While many schools have addressed LGBTQ sexuality and gender by focusing on bullying prevention, one team of professors wanted to recognize the more neglected narratives: the ordinary ways LGBTQ conversations circulate inside schools. In order to unearth these discussions, Jen Gilbert of York University in Toronto, Nancy Lesko of Columbia University’s Teachers College, and Jessica Fields and Laura Mamo of San Francisco State University began to ask school communities to share stories about LGBTQ sexuality and gender. This collection of stories would eventually become The Beyond Bullying Project.
In 2014, the research team worked with the Bay Area Video Coalition to set up a simple audio-video recording booth in three schools—in San Francisco, New York, and Minneapolis—where students and staff could talk about anything related to LGBTQ sexuality or gender. Depending on the level of consent participants gave over the two-week project, the team compiled the stories for research or shared them on beyondbullyingproject.com. The project continues to expand; it is now in Australia, New Zealand, Canada, and Mexico. The researchers plan to adapt their website as an educator resource.
Education Week‘s Emily Lytle recently spoke with Gilbert on how the project is redefining LBGTQ issues as something more than just “a problem that education is tasked with solving.”
Why do you think it’s a challenge to discuss LGBTQ sexuality and gender in schools? What advice do you have for K-12 educators when it comes to bringing these conversations inside the classroom?
Gilbert: I think that there always is this sense of danger and risk when [a discussion about] sexuality comes close to children. It does take some courage for teachers to talk about LGBTQ issues with young people because they worry that they’re introducing something; that they’re corrupting children and youth with these topics. When really, what was so remarkable about this project is that all these young people and all these teachers already have these very personal, intimate relationships with LGBTQ issues. And not because they themselves are necessarily gay or lesbian or trans.
All these young people and all these teachers already have these very personal, intimate relationships with LGBTQ issues."
In fact, the thing that was so remarkable was that all these young people had gay uncles or lesbian cousins, and they were really engaged in the political debates that were circulating around schools. None of them needed to be introduced to these issues—they were leading the way. And how the school thought about its role in preventing bullying was really behind what young people were already doing and thinking about.

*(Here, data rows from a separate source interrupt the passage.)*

Simulation summary

crystal, symmetry, experiment, method, remark, result
Fr2NaGaCl6 (francium sodium gallium chloride), Fm-3m, -, r2SCAN+rVV10 shifted to the HSE06 gap, -, onset of direct absorption at 10 per μm 7.30 eV; direct absorption at 589 nm 0.00 per μm; efficiency of an ideal solar cell 0.5 μm thick by direct absorption 0.0 %
intermetallic Mg2RhGa8, P4/mmm, -, r²SCAN, -, states at the Fermi level per eV per atom of its element (Rh 4d) 0.37; states at the Fermi level per eV per atom of its element (Ga 4s) 0.11; states at the Fermi level per eV per atom of its element (Ga 4p) 0.28
Sc2IrSi (scandium iridium silicide), P2_1/m, -, r²SCAN, -, colour CIELAB (L*) 75; colour CIELAB (a*) 2; colour CIELAB (b*) 3; colour CIELAB (C*) 3
EuBrCl2, Pm, -, r2SCAN+rVV10, -, net moment 1.50 μB/atom
CdVBr4, C2/m, -, r2SCAN+U+rVV10, -, net moment 0.00 μB/atom
Er3Si3O10F, P2_1/c, volume 12.17 Å³/atom (diffraction), r²SCAN, -, volume 12.1 Å³/atom
C12H22F3OP, Cc, -, r2SCAN+rVV10, -, mean Bader charge (C) 0.00 e; mean Bader charge (H) 0.04 e; mean Bader charge (P) 2.54 e; mean Bader charge (O) -1.24 e; mean Bader charge (F) -0.69 e
intermetallic Sc3Pt2Au3, P-62m, -, r²SCAN, -, resistivity times mean free path along worst axis 16.6 ×10⁻¹⁶ Ω m²
Zr3RhPt2ZnIn2, Amm2, -, r²SCAN, "metallic, and in good metals electrons carry most of the heat", bulk over shear modulus 3.23; longitudinal sound speed 4.38 km/s; transverse sound speed 2.05 km/s; mean sound speed 2.31 km/s; Debye temperature 259 K; minimum lattice thermal conductivity 0.67 W/(m K)
Sr2Pt4Al3Ge, P-4m2, -, r²SCAN, -, "electrons per atom (filled shells, Ge 4p) 3.0; band centre from the Fermi level (filled shells, Ge 4p) -3.48 eV"
C9H14Cl6N2O4, P2_1, -, r2SCAN+rVV10, -, distance to the next valence band 0.00 eV
Ag2CdSnTe4 (silver cadmium tin telluride), I-42m, -, r2SCAN+rVV10, -, shear modulus 12.6 GPa; Young's modulus 34.6 GPa; Poisson ratio 0.37; density 5.97 g/cm³; hydrostatic bulk modulus 44.3 GPa; universal anisotropy index 0.99
Cu5PSe4Cl2, Amm2, -, r²SCAN, -, electron density of states mass 0.24 m_e; effective density of conduction states at 300 K 2.9e+18 per cm³; distance to the next conduction band 0.99 eV; hole mass 1.5 m_e; hole density of states mass 4.1 m_e; effective density of valence states at 300 K 2.1e+20 per cm³
Y3Au2Zn2Si4 (yttrium gold zinc silicide), Immm, -, r²SCAN, -, plasma frequency 3.47 eV; rms Fermi velocity 4.83 ×10⁵ m/s; resistivity times mean free path 21.4 ×10⁻¹⁶ Ω m²; lowest plasma frequency 2.44 eV; highest plasma frequency 3.99 eV; resistivity times mean free path along best axis 17.0 ×10⁻¹⁶ Ω m²
intermetallic ScMgRh4Ga2, P4/mmm, -, r²SCAN, -, interband ε2 (0.5 eV) 28; interband ε2 (0.75 eV) 31; interband ε2 (1 eV) 29; interband ε2 (1.25 eV) 25; interband ε2 (1.5 eV) 22; interband ε2 (2 eV) 21
La2NiGaSi2 (lanthanum nickel gallium silicide), Imm2, -, r²SCAN, -, elastic constant (C44) 57.6 GPa; elastic constant (C55) 37.8 GPa; elastic constant (C66) 56.6 GPa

Simulation summary

r2SCAN+rVV10 run on monoclinic Sn3O4 in P2_1/c finished: lattice constant a = 8.144 Å, lattice constant b = 4.843 Å, lattice constant c = 5.751 Å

The question is: Is public education going to be a place where we talk about these issues that are so important in the lives of young people? Are we going to be a significant player in these conversations and debates, or are we going to cede that territory to media, pop culture, religion, and so on? I really think it’s important for education to play a role in this conversation.
We want to protect young people from bullying; we want to ensure that every student feels safe when they go to school. But, it’s also important for educators and teachers to remember that sexuality and gender are a part of all our lives in the most ordinary, intimate ways. Talking about lesbian, gay, bisexual, trans issues in schools means talking about friendship, family, disappointment, or political views. You can talk about what it means to support a friend through a difficult time, or what it means to have a conflict between what your family wants for you and what you want for yourself.
You chose schools that were already providing a space for LGBTQ conversations. How might you approach schools differently if they were not in a major city or were not as open to these conversations?
We do young people in rural areas a disservice when we imagine that they are somehow behind their urban counterparts. These days young people have access to the internet; they live these rich lives online. They know about all of this, no matter where they live. The first thing is for teachers to recognize the sophistication of the young people in their classrooms.
Also, we tend to put these LGBTQ issues in curricular pockets. We cordon them off in these safer spots—sex education, for instance—and while it’s important to talk about these issues when we talk about sexual education, it’s also important for it to be a part of ordinary conversation, to be not such a big deal. It’s important to have the idea of LGBTQ people, communities, and culture come up in English class, everyday conversations, discussions of films, or what people are talking about in the cafeteria.
You captured student stories in these booths, as well as teachers’. Why do you believe that teachers were an important part of the project?
It was important for us to include teachers because we were thinking about the school as a community. It’s not only what young people think; they’re also living alongside teachers, librarians, community workers, and principals. The principals, the community workers and the teacher’s aides all told stories. We had this sense that the school is sort of an organic whole, and all these players are contributing to these narratives that are circulating just slightly below the surface around LGBTQ issues.
And as it turned out, some teachers were themselves gay or lesbian and were or were not out at school. Some came out in the booth, but they weren’t out to their students. One teacher had been out for a really long time and talked about what it meant to be living through these changes around the perceptions of LGBTQ teachers. Other teachers had gay brothers. All these adults had really complicated relationships to LGBTQ sexuality and gender that needed room to be expressed, as well.